(Bloomberg) -- A New York advice columnist who claims Donald Trump raped her two decades ago said the U.S. Supreme Court’s ruling Thursday that the president doesn’t have absolute immunity from state legal proceedings means her defamation suit against him should go forward.
E. Jean Carroll, who went public with her claims last year and sued Trump after he called her a liar, is fighting his request to delay her case. She said Friday in a filing in New York state court that her suit falls under the precedent established by the Supreme Court when it ruled that Manhattan District Attorney Cyrus Vance was entitled to see Trump’s tax returns and other financial records as part of a grand jury investigation.
Trump has strongly denied Carroll’s allegation that he raped her in a department-store dressing room. His lawyer, Marc Kasowitz, didn’t immediately return a call seeking comment.
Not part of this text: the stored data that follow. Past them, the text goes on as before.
# Output of a DFT surrogate for real and hypothetical materials (not calculations)

Compound	Symmetry	Functional	Remark	Predicted band gap [eV]
NiAgPt₂RhAu	#12	ML-HSE06	-	0.0
Cs₂Cu₂CrTe₄	#12	ML-HSE06	-	0.0
Ni₃ZnO₄	#31	ML-HSEsol	-	2.8
RbNiUSe₃	#63	ML-HSE06	-	1.1
Na₅Cu₃Hf₄O₁₂	#189	ML-HSEsol	-	3.6
strontium orthoarsenate	#66	ML-HSE06	-	5.8
GaCr2Zr2S8	Imm2	ML-HSE06	-	0.4
Rb₂SnTa₂O₇	#44	ML-HSE06	-	3.1
RbTlIn₂Te₂O₈	#14	ML-HSE06	-	3.9
HgBeTe₂	#128	ML-HSE06	-	1.5
RbPbLaBr₆	#163	ML-HSE06	-	5.0
MgBe₃In₃GaSb₄Te₄	#160	ML-evGW0	-	1.3
RbSnGaAlP₃	#36	ML-HSE06	-	1.5
Cs₂PuBr₄Cl₂	#12	ML-HSE06	-	2.3
K₉CuSb₁₄H₁₂N₆Cl₂₉	#14	ML-HSE06	-	2.5
Sr₃Ca₂Mn₅Se₄S₆	#1	ML-DD-r²SCANH with spin-orbit coupling	-	3.3
LiErSe₂	#166	ML-GW (G0W0 from r²SCAN)	4f levels left out	3.2
La2ZrN2S2	I4/mmm	ML-HSE06	-	1.5
Sc5BeGaSi2B2	P3121	ML-HSE06	-	0.0
Sr₅Sb₂Te₂	#6	ML-HSE06	-	1.6
C₁₃H₁₂N₂O₂	#9	ML-HSE06	-	3.5
Zr3P2S2	Cmmm	ML-HSE06	-	0.0
Ti₂Ni₆Te₄Se₁₁	#217	ML-HSE06	-	0.2
CAuCl₂F₃	#64	ML-HSE06	-	3.3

Though the president does enjoys protection from federal prosecution or lawsuits over conduct in office, Trump had argued in the Vance case for even broader immunity applying to actions under state law. He had asked for a stay of Carroll’s suit on the grounds that his immunity would soon be determined.
“Trump argued that state and federal courts are completely different for purposes of assessing presidential immunity,” Carroll’s lawyer, Roberta Kaplan, wrote in a letter to the court urging denial of Trump’s request for a stay. “However, the United States Supreme Court resoundingly rejected the central premises of that argument yesterday by a vote of 7-2 in Trump v. Vance.”